What is being asked:
Using the text on the brutalist threat model, explain in one or two sentences why one or two very basic security measures are jotted down for each threat.

(Reading passage Opens)

SECURITY BRUTALISM

A Brutalist Threat Model Approach

A brutalist threat model is straightforward, focused on impact, and avoids unnecessary complexity. It's about quickly identifying the most damaging problems for the most critical assets. This provides a rapid understanding of the most significant risks to the most critical business functions, allowing for quick prioritization of security efforts. More detailed threat modeling can follow later, focusing on the areas identified as most critical here.

What

High-criticality assets identified in the "Business Continuity Backbone" chart from the Phase 1.

Approach:

Output - A simple list or table for each critical asset, outlining:

How

  1. Target the core: Take the "Business Continuity Backbone" chart. Focus only on the High-criticality nodes.
  2. Brainstorm “obvious” badness: For each High-criticality asset, ask: "What's the simplest, most direct way this (the badness) could really hurt us?" Think in terms of common attacks and failures. Keep it high-level, no need for detailed attack paths yet.
  3. State the pain: For each "Obvious Badness" clearly and concisely describe the worst-case business impact. Use plain language. Think CEO, CFO, COO.
  4. Think basic fix or control: For each threat, jot down one or two very basic security measures that could give some immediate protection or reduce the damage. Don't overthink this stage. Minimize blast radius.
  5. Document simply and brutally: Record the asset, threat, impact, and basic mitigation in a straightforward list or table. No complex diagrams or lengthy reports.

(Reading passage Closes)
(Data supplied Opens)

TaMo$_{3}$ (Immm), -1% uniaxial strain along [001]
functional: PET-OMAD-S (machine-learned potential)
total energy per atom referenced to zero strain: 1.094 meV/atom
longitudinal stress in uniaxial tension (+) or compression (−): -2.168 GPa

Nb$_{4}$V$_{2}$Mo$_{3}$ (P-3m1), +1% biaxial strain in the (0001) plane
functional: SevenNet-l3i5 (machine-learned potential)
total energy per atom referenced to zero strain: 1.374 meV/atom
⟨σ$_{∥}$⟩ (tension positive): 1.352 GPa

SrB$_{6}$ (strontium boride) (Pm-3m), -2.25% uniaxial strain along [110]
functional: r2SCAN+D3(BJ)
total energy per atom referenced to zero strain: 4.177 meV/atom
longitudinal stress in uniaxial tension (+) or compression (−): -5.594 GPa

Ba$_{2}$Sr$_{4}$N$_{3}$H$_{3}$ (C2/m), +1.5% biaxial strain in the (010) plane
functional: PET-MAD-S 1.6 (machine-learned potential)
total energy per atom referenced to zero strain: 2.134 meV/atom
⟨σ$_{∥}$⟩ (tension positive): 1.079 GPa

WMo2Te6 (C2/m), +1.2% biaxial strain in the (001) plane
functional: rVV10
total energy per atom referenced to zero strain: 1.788 meV/atom
⟨σ$_{∥}$⟩ (tension positive): 0.892 GPa

wurtzite-derived beta-copper(I) gallium oxide, -2.4% uniaxial strain along [001], other dimensions held
functional: r2SCAN
total energy per atom referenced to zero strain: 4.772 meV/atom
longitudinal stress in uniaxial tension (+) or compression (−): -5.213 GPa

Sc$_{3}$S (Cmcm), -1.5% uniaxial strain along [010]
functional: MACE-MPA-0 (machine-learned potential)
total energy per atom referenced to zero strain: 0.847 meV/atom
longitudinal stress in uniaxial tension (+) or compression (−): -0.930 GPa

Fe$_{5}$Al$_{6}$ (Immm), +0.5% biaxial strain in the (010) plane
functional: PET-OMat-S (machine-learned potential)
total energy per atom referenced to zero strain: 0.373 meV/atom
⟨σ$_{∥}$⟩ (tension positive): 0.941 GPa

Ir3Fe3Cu2 (Cmmm), -3.6% biaxial strain in the (001) plane
functional: HSE06
remark: doubtful
total energy per atom referenced to zero strain: 40.74 meV/atom
⟨σ$_{∥}$⟩ (tension positive): -14.74 GPa

InVO4 (I41/a), +3% shear strain between [100] and [001]
functional: PET-OMAD-S (machine-learned potential)
total energy per atom referenced to zero strain: 0.839 meV/atom
shear stress: 0.850 GPa

MgHgS$_{2}$ (Cm), -1% biaxial strain in the (001) plane
functional: LDA
total energy per atom referenced to zero strain: 0.848 meV/atom
⟨σ$_{∥}$⟩ (tension positive): -0.582 GPa

pyrochlore bismuth iridate, -1.6% uniaxial strain along [111]
functional: PET-MAD-S 1.6 (machine-learned potential)
total energy per atom referenced to zero strain: 2.360 meV/atom
longitudinal stress in uniaxial tension (+) or compression (−): -3.833 GPa

NiRu7 (P-6m2), -1.5% biaxial strain in the (10-10) plane, other dimensions held
functional: PET-OMAD-S (machine-learned potential)
total energy per atom referenced to zero strain: 14.09 meV/atom
⟨σ$_{∥}$⟩ (tension positive): -12.02 GPa

Cs2RbKCd4P4 (C2/m), +1% biaxial strain in the (010) plane
functional: PET-OMat-S (machine-learned potential)
total energy per atom referenced to zero strain: 1.102 meV/atom
⟨σ$_{∥}$⟩ (tension positive): 0.521 GPa

Cd$_{2}$Zn$_{4}$STe$_{2}$Se$_{3}$ (Cm), -3% biaxial strain in the (001) plane
functional: PET-MAD-S 1.6 (machine-learned potential)
total energy per atom referenced to zero strain: 15.73 meV/atom
⟨σ$_{∥}$⟩ (tension positive): -3.309 GPa

HgZn$_{4}$S$_{2}$Te$_{3}$ (Cm), -2.25% biaxial strain in the (001) plane, other dimensions held
functional: CHGNet 0.3.0+D3(BJ) (machine-learned potential)
total energy per atom referenced to zero strain: 7.178 meV/atom
⟨σ$_{∥}$⟩ (tension positive): -2.140 GPa

demicheleite-(Br) (bismuth sulfide bromide) (Pnma), +1.2% biaxial strain in the (010) plane
functional: rev-vdW-DF2
total energy per atom referenced to zero strain: 0.774 meV/atom
⟨σ$_{∥}$⟩ (tension positive): 0.444 GPa

Ta$_{5}$Cr$_{4}$ (I4/mmm), -3% biaxial strain in the (110) plane
functional: r2SCAN
remark: doubtful
total energy per atom referenced to zero strain: 28.66 meV/atom

W$_{2}$CoAl$_{3}$ (R-3m), +1.5% biaxial strain in the (0001) plane
functional: PET-OMAD-S (machine-learned potential)
total energy per atom referenced to zero strain: 7.332 meV/atom
⟨σ$_{∥}$⟩ (tension positive): 5.862 GPa

Hg6S4SeTe (P3m1), -1% uniaxial strain along [11-20]
functional: PBEsol
total energy per atom referenced to zero strain: 0.274 meV/atom
longitudinal stress in uniaxial tension (+) or compression (−): -0.353 GPa

Mg$_{2}$Cd$_{3}$S$_{3}$Se$_{2}$ (Imm2), -0.5% uniaxial strain along [001]
functional: MACE-MPA-0 (machine-learned potential)
total energy per atom referenced to zero strain: 0.047 meV/atom
longitudinal stress in uniaxial tension (+) or compression (−): -0.113 GPa

Cd$_{3}$MgS$_{2}$Se$_{2}$ (Cmmm), +0.5% uniaxial strain along [010]
functional: PBEsol
total energy per atom referenced to zero strain: 0.134 meV/atom
longitudinal stress in uniaxial tension (+) or compression (−): 0.526 GPa

MnCu$_{4}$S$_{5}$ (I-4), -1% biaxial strain in the (001) plane
functional: MACE-MPA-0 (machine-learned potential)
total energy per atom referenced to zero strain: 0.573 meV/atom
⟨σ$_{∥}$⟩ (tension positive): -0.509 GPa

BaCu$_{2}$O$_{2}$ (I4$_{1}$/amd), +3% uniaxial strain along [001], other dimensions held
functional: PBEsol
total energy per atom referenced to zero strain: 5.539 meV/atom
longitudinal stress in uniaxial tension (+) or compression (−): 4.202 GPa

(Data supplied Closes)

Task solution:
The basic security measures are jotted down because they could give some immediate protection or reduce the damage.